Morning Report: The labor economy begins to weaken.

Vital Statistics:

 LastChange
S&P futures4,00140.50
Oil (WTI)89.102.51
10 year government bond yield 3.22%
30 year fixed rate mortgage 5.91%

Stocks are higher this morning after the jobs report showed a deterioration in the labor market. Bonds and MBS are up.

The economy added 315,000 jobs in August, according to the BLS. This was a touch above the 293,000 consensus number, but a big decrease from the 526,000 that were reported in July.

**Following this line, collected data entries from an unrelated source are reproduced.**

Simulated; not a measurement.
{"formula": "Rh2MnPb", "space_group": "Fm-3m", "property": "magnetocrystalline anisotropy and orbital moments", "method": {"name": "r²SCAN with spin–orbit coupling, by second variation with a local stand-in for r²SCAN's exchange–correlation kernel in the spins' response", "program": "dft", "known_error": "We haven't tested its orbital moments against measurements."}, "notes": ["Orbital moments are means over a site's atoms, within atomic spheres, in second variation, and positive where parallel to the atom's spin.", "The finest k-mesh has 729 points, with 48 empty bands and a smearing of 0.1 eV.", "The remaining notes are on the crystal's structure and ground state.", "r²SCAN can give a metal moments that are too large, or that the real one lacks, and can choose the wrong order."], "values": {"anisotropy_constant_MJ_per_m3": null, "spin_magnetisation_T": 0.91, "orbital_moments_μB": {"spins along a": {"Rh": 0.024, "Mn": 0.02}}}, "measured": ["Measured: saturation moment per atom 1.03 μB (saturation magnetisation).", "Measured: saturation moment per atom 1.03 μB (L2_1)."], "structure": {"cell": {"a": 6.357}, "sites": [["Rh", "8c", 0.25, 0.25, 0.25], ["Mn", "4a", 0, 0, 0], ["Pb", "4b", 0.5, 0.5, 0.5]], "relaxed_in": "r²SCAN", "starting_structure": "a measured one from the Crystallography Open Database"}, "ground_state": {"method": "r²SCAN", "program": "dft", "energy_above_hull_meV_per_atom": 4, "magnetic_order": "ferromagnetic"}, "notes_on_the_results": {"notes": ["Spin–orbit coupling is added to the collinear state by second variation. In r²SCAN the spin moments within atomic spheres are Rh 0.48, Mn 4.07 μB.", "The crystal and its order are cubic, so to second order in the coupling no direction is favoured. The fourth-order constant that is left isn't calculated. In a metal it is usually some hundredths of a MJ/m³, but can be much more where an atom has a large orbital moment."]}, "run_times": {"this_property": ["r²SCAN single point with force-theorem magnetic anisotropy (4 atoms, 9×9×9 k-mesh, spin-polarised): 20 s on 4 vCPUs (AMD EPYC)."]}}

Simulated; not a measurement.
{"formula": "RbAlCl4", "space_group": "Pnma", "property": "relaxed structure and formation energy", "method": {"name": "r²SCAN+rVV10", "program": "dft"}, "notes": ["The hull is built from a list of measured and predicted phases of these elements, in the same method. Most of those were relaxed by a learned potential and then loosely by DFT, which in a few left the potential's cell as it was.", "A label such as Cl1 counts that element's sites, in the structure's order.", "The formation energy is relative to bcc Rb, fcc Al and Cl₂ molecules.", "The gap of a halide in r²SCAN+rVV10 is typically 25 to 35% too narrow, by our tests."], "structure": {"cell": {"a": 10.961, "b": 6.966, "c": 9.16}, "sites": [["Rb", "4c", 0.1826, 0.25, 0.1771], ["Al", "4c", 0.0696, 0.25, 0.6892], ["Cl", "4c", 0.2278, 0.25, 0.5526], ["Cl", "4c", 0.4035, 0.25, 0.933], ["Cl", "8d", 0.0774, 0.002, 0.8276]], "relaxed_in": "r²SCAN+rVV10", "before_relaxation": {"source": "a calculated one from the Materials Project", "space_group": "Pnma", "cell": {"a": 11.238, "b": 7.039, "c": 9.278}, "sites": [["Rb", "4c", 0.1812, 0.25, 0.1611], ["Al", "4c", 0.0633, 0.25, 0.6917], ["Cl", "4c", 0.2028, 0.25, 0.5353], ["Cl", "4c", 0.3902, 0.25, 0.903], ["Cl", "8d", 0.0824, 0.0027, 0.8254]]}}, "values": {"formation_energy_eV_per_atom": -2.105, "energy_above_hull_meV_per_atom": 0, "cohesive_energy_eV_per_atom": 3.74, "band_gap_eV": 6.12, "gap_is_direct": true, "least_direct_gap_eV": 6.12, "density_g_per_cm3": 2.41, "volume_Å3_per_atom": 29.14, "magnetic_order": "none", "dimensions_of_bonding": 3, "is_polar": false, "nearest_neighbours_Å": {"Al–Cl": 2.14, "Rb–Cl": 3.3}, "neighbours": {"Rb": "10 Cl at 3.30 to 3.82 Å [2 more Cl at 4.30 Å]", "Al": "4 Cl at 2.14 Å [AlCl₄ tetrahedron]", "Cl1": "1 Al at 2.14 Å and 3 Rb (1 at 3.48 and 2 at 3.79 Å)", "Cl2": "1 Al at 2.14 Å and 1 Rb at 3.30 Å", "Cl3": "1 Al at 2.14 Å and 3 Rb (1 at 3.35, 1 at 3.45 and 1 at 3.82 Å)"}, "lowest_mixture_of_other_formulas": [{"formula": "Rb3AlCl6", "space_group": "Fm-3m", "share_of_atoms": 0.556, "formation_energy_eV_per_atom": -2.125, "structure_is_from": "the Materials Project"}, {"formula": "AlCl3", "space_group": "C2/m", "share_of_atoms": 0.444, "formation_energy_eV_per_atom": -1.856, "structure_is_from": "the Materials Project"}], "energy_above_that_mixture_meV_per_atom": -99}, "notes_on_the_results": {"notes": ["DFT reaches this structure both by itself and after a learned potential has taken the relaxation's first steps. No distortion of lower symmetry was looked for, except any that an order of spins or orbitals brings, so the crystal may be unstable against one.", "Another structure of this formula, one built by analogy in space group P2_1/c, is level with the crystal, and has nearly the same volume.", "No moments survive from a start with parallel spins.", "The band gap is direct, at Γ."], "on_the_method": {"known_error": "On compounds with a large volume per atom in our tests, it missed measured formation enthalpies by 0.06 eV per atom and volumes by 1.7% on average. Its competing phases and elements may have used any of our builds. Put on one zero, their energies agreed within 0.13 meV per atom in nine of ten, but about one magnetic run in fifty ended in another state."}}, "run_times": {"relaxation_and_ground_state": ["The learned potential PET-MAD, first guess at the structure, which DFT may not use (24 atoms): 11 s on 4 vCPUs (Intel Xeon).", "r²SCAN+rVV10 single point, 3 runs (24 atoms): from 19 s (60 k-points) to 38 s (18 k-points, spin-polarised) on 4 vCPUs, summing to 85 s.", "r²SCAN+rVV10 relaxation, 2 runs (24 atoms, 6 steps): 33 s (12 k-points) and 35 s (18 k-points) on 4 vCPUs (AMD EPYC).", "r²SCAN+rVV10 single point with band energies, 2 runs (24 atoms, 16 k-points): 18 s (bands at 4 k-points) and 26 s (bands at 40 k-points) on 4 vCPUs (Intel Xeon 6975P-C).", "Together these used 14 vCPU-minutes."]}}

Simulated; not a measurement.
{"formula": "MnRuIrSn", "space_group": "F-43m", "property": "Mössbauer parameters", "of": {"nucleus": "99Ru"}, "method": {"name": "r²SCAN", "program": "dft", "known_error": "In our tests its isomer shifts missed 11 measured ones by 0.06 mm/s on average, of a range of 1.9."}, "notes": ["The parameters are for atoms at rest. Velocities are for the γ ray of 89.4 keV. The coupling is eQVzz, for the excited level's tabulated quadrupole moment Q of +231 mb (Stone, IAEA, INDC(NDS)-0833, 2021).", "The hyperfine field rests on the calculated magnetic order, leaves out its orbital and dipolar parts, which can be as large, and isn't given as a value. In our tests on two oxides, with parallel spins, it was 0.9 and 2.9 times the measured one.", "The isomer shift is against Ru metal, from the density at the nucleus by a straight line that is fitted to the measured shifts of 11 sites. Four of those are complex ions, which we calculated in salts of our own choice. We haven't compared this nucleus's calculated couplings with measured ones.", "Spin–orbit coupling is left out, which can move the gradients at and beside Ir and Sn. In our tests it moved some heavy elements' by next to nothing, and Bi's in Bi₂Se₃ by over half.", "The gradients are those of the magnetic state, whose order, uneven filling of the orbitals or slight distortion can give a site a gradient or an asymmetry that the structure's symmetry forbids.", "The remaining notes are on the crystal's structure and ground state.", "r²SCAN can give a metal moments that are too large, or that the real one lacks, and can choose the wrong order."], "caution": "The crystal's structure or ground state is in some doubt; see the notes after the results.", "values": {"sites": {"Ru": {"isomer_shift_mm_per_s": -0.67, "quadrupole_coupling_mm_per_s": 0.07, "Vzz_1e21_V_per_m2": 0.85, "asymmetry": 0, "Vzz_axis": "along ⟨111⟩ (along its bonds to Mn and Sn)", "contact_hyperfine_field_T": null}}}, "structure": {"cell": {"a": 6.249}, "sites": [["Mn", "4a", 0, 0, 0], ["Ru", "4c", 0.25, 0.25, 0.25], ["Ir", "4d", 0.75, 0.75, 0.75], ["Sn", "4b", 0.5, 0.5, 0.5]], "relaxed_in": "r²SCAN", "starting_structure": "a calculated one from the Alexandria database"}, "ground_state": {"method": "r²SCAN", "program": "dft", "energy_above_hull_meV_per_atom": 14, "magnetic_order": "antiferromagnetic"}, "notes_on_the_results": {"notes": ["At Ru the calculation gives a contact hyperfine field of size 5.4 T.", "By Löwdin's projections, Ru's d orbitals hold 7.67 electrons, and dxy + dx²−y² − (dxz + dyz)/2 − dz² is +0.02, with z along the axis of Vzz. These counts move charge from anions to cations, so they compare only between sites with like neighbours, and to about 0.03 electron. A positive imbalance makes Vzz more positive, but uneven p orbitals, which aren't counted, often outweigh it.", "The structure's symmetry would allow no gradient at Ru, but the magnetic order, or a distortion too slight to be shown, breaks that symmetry.", "The remaining notes are on the crystal's structure and ground state.", "In its magnetic order, a distortion shifts atoms by up to 0.01 Å, which is averaged out in the structure that is given."]}, "run_times": {"this_property": ["r²SCAN single point with electric field gradients, 2 runs (8 atoms, spin-polarised): 63 s (1,728 k-points) and 2.5 min (4,000 k-points) on 16 vCPUs (Intel Xeon).", "r²SCAN single point (8 atoms, 1,728 k-points, spin-polarised): 95 s on 16 vCPUs (Intel Xeon).", "Together these used 82 vCPU-minutes."]}}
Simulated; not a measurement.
{"formula": "RbCl", "space_group": "Fm-3m", "property": "the elastic constants, and the bulk, shear and Young's moduli", "method": {"name": "small strains, starting from the crystal as relaxed in revTPSS", "program": "VASP 6.6.1", "run_in": "revTPSS", "as_run": ["VASP strained the relaxed crystal, in revTPSS."], "in_general": "The cell is strained slightly along each independent direction, its atoms are relaxed, and the elastic constants are read from the stresses, in the ground state's own method and magnetic order. The moduli are Hill's means for a dense polycrystal at 0 K. They say how a perfect crystal gives at first, and nothing of when it yields or breaks. Our DFT code, VASP or ABINIT gives the forces and stresses, and our own scripts fit the constants to them. Outside our DFT code they also relax the atoms, and they correct VASP's stress for its cutoff."}, "notes": ["VASP strained the relaxed crystal, in revTPSS."], "structure": {"cell": {"a": 6.687}, "sites": [["Rb", "4a", 0, 0, 0], ["Cl", "4b", 0.5, 0.5, 0.5]], "relaxed_in": "revTPSS", "starting_structure": "a measured one from the Crystallography Open Database"}, "values": {"bulk_modulus_in_GPa": 14, "shear_modulus_in_GPa": 8, "Young's_modulus_in_GPa": 19}, "notes_on_the_results": {"notes": ["Elastic constants in GPa (atoms relaxed under strains of about 1%): C₁₁ = 31.5, C₁₂ = 5.1, C₄₄ = 5.1.", "A polycrystal, by Hill's mean: bulk modulus 13.9 GPa, shear modulus 7.6 GPa, Young's modulus 19.2 GPa, Poisson's ratio 0.27."]}, "run_times": {"this_calculation": ["The learned potential PET-OMat, finite-difference Hessian to precondition DFT's relaxation, 2 runs (2 atoms): 1 s each on 4 vCPUs (AMD EPYC).", "VASP, revTPSS relaxation in a fixed cell for the elastic constants, 2 runs (2 atoms, 6×6×6 k-mesh, 1 step): 31 to 32 s each on 4 vCPUs (Intel Xeon).", "Together these used 4.3 vCPU-minutes."]}}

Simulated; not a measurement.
{"formula": "MnC12N4H8Se2Cl2", "space_group": "P-1", "property": "Bader charges", "method": {"name": "r²SCAN+rVV10, with Bader's analysis of the density", "program": "our DFT code", "known_error": "In our tests on over 100 crystals, our DFT code's and VASP's mean charges of an element differed by 0.01 e in the median, and by about 0.3 e at most, in perchlorates, where our DFT code's match a calculation with all the electrons."}, "notes": ["Sites are numbered by element in the order of the structure's list, and are given only where an element's atoms differ by 0.05 e or more.", "A Bader charge is not an oxidation state: in a salt it's usually smaller, and in an alloy it also counts how the atoms share the space.", "Our own script averages the atoms' charges, and gives any maximum of the density on a bond between two like atoms of a non-metal or metalloid to those atoms.", "The remaining notes are on the crystal's structure and ground state.", "Without a U, the gap in r²SCAN+rVV10 of a compound with moments on an open d shell can be several times too narrow.", "r²SCAN+rVV10 can choose the wrong magnetic order, or give one to a crystal that really has none."], "structure": {"cell": {"a": 3.693, "b": 9.228, "c": 10.59, "alpha": 79.65, "beta": 82.22, "gamma": 82.74}, "sites": [["Mn", "1a", 0, 0, 0], ["C", "2i", 0.0635, 0.5066, 0.6842], ["C", "2i", 0.0593, 0.3545, 0.1363], ["C", "2i", 0.0739, 0.4803, 0.1858], ["C", "2i", 0.0934, 0.7675, 0.7821], ["C", "2i", 0.2078, 0.6217, 0.6015], ["C", "2i", 0.2217, 0.7556, 0.6482], ["N", "2i", 0.1335, 0.8967, 0.8161], ["N", "2i", 0.3535, 0.8744, 0.5759], ["H", "2i", 0.0519, 0.4023, 0.652], ["H", "2i", 0.1672, 0.3452, 0.0377], ["H", "2i", 0.195, 0.5737, 0.1255], ["H", "2i", 0.3136, 0.6145, 0.502], ["Se", "2i", 0.3326, 0.0133, 0.6742], ["Cl", "2i", 0.4911, 0.1687, 0.8959]], "relaxed_in": "r²SCAN+rVV10", "starting_structure": "a measured one from the Crystallography Open Database"}, "values": {"mean_charges_e": {"Mn": 1.46, "C": 0.17, "N": -1.21, "H": 0.08, "Se": 1.1, "Cl": -0.74}, "charges_of_unlike_sites_e": {"C1": -0.02, "C2": -0.02, "C3": -0.03, "C4": 0.54, "C5": -0.02, "C6": 0.57, "N1": -1.24, "N2": -1.17, "H1": 0.05, "H2": 0.11, "H3": 0.09, "H4": 0.07}, "mean_basin_volumes_Å3": {"Mn": 11.1, "C": 10.1, "N": 14.4, "H": 6.5, "Se": 23.3, "Cl": 29.7}}, "ground_state": {"method": "r²SCAN+rVV10", "program": "our DFT code", "energy_above_hull_meV_per_atom": 302, "magnetic_order": "antiferromagnetic"}, "run_times": {"this_property": ["Our DFT code, r²SCAN+rVV10 single point with Bader charges (58 atoms, 60 k-points, spin-polarised): 73 s on 16 vCPUs (AMD EPYC)."]}}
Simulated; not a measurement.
{"formula": "Mg4Rh7Ge6", "space_group": "Im-3m", "property": "Bader charges", "method": {"name": "r²SCAN, with Bader's analysis of the density", "program": "our DFT code", "known_error": "In our tests on over 100 crystals, our DFT code's and VASP's mean charges of an element differed by 0.01 e in the median, and by about 0.3 e at most, in perchlorates, where our DFT code's match a calculation with all the electrons."}, "notes": ["Sites are numbered by element in the order of the structure's list, and are given only where an element's atoms differ by 0.05 e or more.", "A Bader charge is not an oxidation state: in a salt it's usually smaller, and in an alloy it also counts how the atoms share the space.", "Our own script averages the atoms' charges, and gives any maximum of the density on a bond between two like atoms of a non-metal or metalloid to those atoms.", "Electrons between the atoms, as in an electride, count as an atom's unless the density has a maximum there."], "values": {"mean_charges_e": {"Mg": 1.65, "Rh": -0.84, "Ge": -0.12}, "charges_of_unlike_sites_e": {"Rh1": -0.7, "Rh2": -0.86}, "mean_basin_volumes_Å3": {"Mg": 5.7, "Rh": 19.3, "Ge": 17.5}}, "structure": {"cell": {"a": 8.073}, "sites": [["Mg", "8c", 0.25, 0.25, 0.25], ["Rh", "2a", 0, 0, 0], ["Rh", "12d", 0.25, 0, 0.5], ["Ge", "12e", 0.3135, 0, 0]], "relaxed_in": "r²SCAN", "starting_structure": "a calculated one from the Alexandria database"}, "ground_state": {"method": "r²SCAN", "program": "our DFT code", "energy_above_hull_meV_per_atom": 15, "magnetic_order": "none"}, "run_times": {"this_property": ["Our DFT code, r²SCAN single point with Bader charges (17 atoms, 7×7×7 k-mesh): 40 s on 4 vCPUs (AMD EPYC)."]}}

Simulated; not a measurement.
{"formula": "YNiSi3", "space_group": "I4mm", "property": "plasma frequency and Fermi velocity", "method": {"name": "r²SCAN", "program": "The DFT code and BoltzTraP2 26.3.1", "known_error": "In our tests on 28 metals, its plasma frequencies missed the measured ones by 13% in the median and were mostly too high, most of all in the magnets Fe and FeSn, at 1.7 and 2.6 times the measured."}, "notes": ["BoltzTraP2 interpolated the bands from 625 irreducible k-points. The sums over the Fermi surface are at 300 K, without spin–orbit coupling. The plasma frequency is Drude's, unscreened. All electrons are taken to have one mean free path λ, which isn't calculated. Correlations that make electrons heavier are left out."], "values": {"plasma_frequency_eV": 5.09, "rms_fermi_velocity_1e5_m_per_s": 7.9, "resistivity_times_mean_free_path_1e-16_ohm_m2": 16.3, "lowest_plasma_frequency_eV": 3.42, "highest_plasma_frequency_eV": 5.74, "resistivity_times_mean_free_path_along_best_axis_1e-16_ohm_m2": 13.5, "resistivity_times_mean_free_path_along_worst_axis_1e-16_ohm_m2": 27.5}, "structure": {"cell": {"a": 4.105, "c": 9.313}, "sites": [["Y", "2a", 0, 0, 0], ["Ni", "2a", 0, 0, 0.3499], ["Si", "2a", 0, 0, 0.5904], ["Si", "4b", 0, 0.5, 0.2429]], "relaxed_in": "r²SCAN", "starting_structure": "a calculated one from the Open Quantum Materials Database"}, "ground_state": {"method": "r²SCAN", "program": "dft", "energy_above_hull_meV_per_atom": 98, "magnetic_order": "none"}, "notes_on_the_results": {"notes": ["The plasma frequency is 5.74 eV in the ab plane and 3.42 along c, with a root mean square of 5.09. On their own k-mesh, these sums have 0.25 states per eV and atom at the Fermi level.", "The resistivity times λ is 13.5 × 10⁻¹⁶ Ω m² in the ab plane and 27.5 along c, with a harmonic mean of 16.3.", "The remaining notes are on the crystal's structure and ground state.", "The crystal lies 98 meV per atom above another structure of this formula, one from the Materials Project in space group Cmmm."]}, "run_times": {"this_property": ["r²SCAN single point with band energies, 4 runs (5 atoms, 600 k-points): from 10 s (bands at 100 k-points) to 26 s (bands at 320 k-points) on 4 vCPUs (Intel Xeon), summing to 78 s.", "r²SCAN single point with band energies (5 atoms, 600 k-points, bands at 625 k-points): 11 s on 16 vCPUs (Intel Xeon).", "BoltzTraP2, band interpolation and Boltzmann transport, 3 runs (5 atoms, 4 bands): from 7 s (100 irreducible k-points) to 8 s (625 irreducible k-points) on 4 vCPUs (AMD EPYC), summing to 23 s.", "Together these used 9.7 vCPU-minutes."]}}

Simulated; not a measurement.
{"formula": "La8Ge5Se", "space_group": "I-4", "property": "electric field gradients and quadrupole couplings", "method": {"name": "r²SCAN", "program": "dft", "known_error": "In our tests on 74 crystals, none a known magnet or with a U, 83 quadrupole couplings lay typically 10% from the measured ones, but small ones can be far off, and in four salts with nearly degenerate d orbitals Fe's Mössbauer splittings were mostly 1.6 to 3 times too large."}, "notes": ["The gradients are for atoms at rest. Vzz is the tensor's principal value of largest size. A coupling is the size of eQVzz/h, for the isotope's tabulated quadrupole moment Q (Stone, IAEA, INDC(NDS)-0833, 2021). A site's number counts its element's sites in the structure's order.", "The gradients are those of the magnetic state, whose order, uneven filling of the orbitals or slight distortion can give a site a gradient or an asymmetry that the structure's symmetry forbids. Where it makes a site's atoms differ, the largest is given. An NQR line leaves out the hyperfine field of that order, which would split it."], "caution": "Some of these results are doubtful; see the notes after them.", "structure": {"cell": {"a": 9.348, "c": 9.355}, "sites": [["La", "8g", 0.067, 0.3144, 0.9378], ["La", "8g", 0.0703, 0.181, 0.3089], ["Ge", "2a", 0, 0, 0], ["Ge", "8g", 0.1263, 0.248, 0.6244], ["Se", "2c", 0, 0.5, 0.25]], "relaxed_in": "r²SCAN", "starting_structure": "a calculated one from the Alexandria database"}, "values": {"sites": {"La1": {"Vzz_1e21_V_per_m2": 7.06, "asymmetry": 0.79, "Vzz_axis": "at 22° to its shortest bond (to Ge)", "isotope": "139La", "quadrupole_coupling_size_MHz": 35.2, "highest_NQR_line_MHz": 7.03}, "La2": {"Vzz_1e21_V_per_m2": -7.82, "asymmetry": 0.47, "Vzz_axis": "at 45° to its shortest bond (to Ge)", "isotope": "139La", "quadrupole_coupling_size_MHz": 38.9, "highest_NQR_line_MHz": 8.15}, "Ge1": {"Vzz_1e21_V_per_m2": 5.04, "asymmetry": 0.0, "isotope": "73Ge", "quadrupole_coupling_size_MHz": 23.9, "highest_NQR_line_MHz": 3.98}, "Ge2": {"Vzz_1e21_V_per_m2": 3.61, "asymmetry": 0.42, "isotope": "73Ge", "quadrupole_coupling_size_MHz": 17.1, "highest_NQR_line_MHz": 2.81}, "Se": {"Vzz_1e21_V_per_m2": 5.23, "asymmetry": 0.0}}}, "ground_state": {"method": "r²SCAN", "program": "dft", "energy_above_hull_meV_per_atom": 27, "magnetic_order": "ferromagnetic", "kind_of_order_is_decided_in_this_method": false}, "notes_on_the_results": {"notes": ["At Ge1, Ge2 and Se, a coarser mesh of k-points may change the gradient by up to a quarter, or by 0.04 × 10²¹ V/m² where it is small.", "The remaining notes are on the crystal's structure and ground state.", "The magnetic order is undecided, since the lowest states are too close to rank with confidence. DFT often gives a metal weak moments that the real one lacks, so this one's may not be real."]}, "run_times": {"this_property": ["r²SCAN single point with electric field gradients, 2 runs (14 atoms, spin-polarised): 66 s (6×6×6 k-mesh) and 2.3 min (500 k-points) on 16 vCPUs (AMD EPYC)."]}}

The unemployment rate ticked up 0.2% to 3.7%. The labor force participation rate increased to 61.4% from 61.1%, so this uptick in unemployment was driven by both an increase in the unemployed and an increase in the labor force. Average hourly earnings rose 5.1% YOY.

Overall, this report shows the Fed is finally getting some traction in slowing down the economy. Bonds took the report with a sigh of relief and stock have rallied as well.

The Fed Funds futures got a little more dovish after the report, with the Sep futures seeing a 62% chance of 75 basis points and a 38% chance of 50. The December futures are now handicapping a 40% chance of an end-of-year rate of 3.5%-3.75% and a 56% chance of 3.75%-4.0%.

It bears repeating that monetary policy acts with about a 6-9 month lag, so the big increases of the past couple of months have yet to impact the economy.

Home Prices rose 7.4% QOQ and 16.7% YOY according to the Clear Capital Home Data Index. The Northeast had the biggest quarterly growth at 11.6%. The Northeast and the Midwest have been laggards since the housing recovery began. The West looks like it is beginning to decelerate after torrid growth.

Note the Clear Capital index is about a month ahead of Case-Shiller and FHFA.

Construction spending fell 0.4% MOM and rose 8.4% YOY, according to Census. Residential construction fell 1.5% MOM and but is still up 14% YOY.

The median mortgage payment is approaching 150% of the typical rent payment, which is the biggest differential since 2009. In early 2020, the payments were roughly equal. This differential is a huge driver of the rent versus buy decision and is one of the reasons why purchase activity is slowing.

That said, it appears that home price appreciation is at least decelerating and the apartment REITs are all reporting mid-teens increases in rents for new tenants. So as rents rise and (hopefully) rates work back downwards that differential should close.

The combination of rising rates and rising prices have simply priced a lot of people out of the market.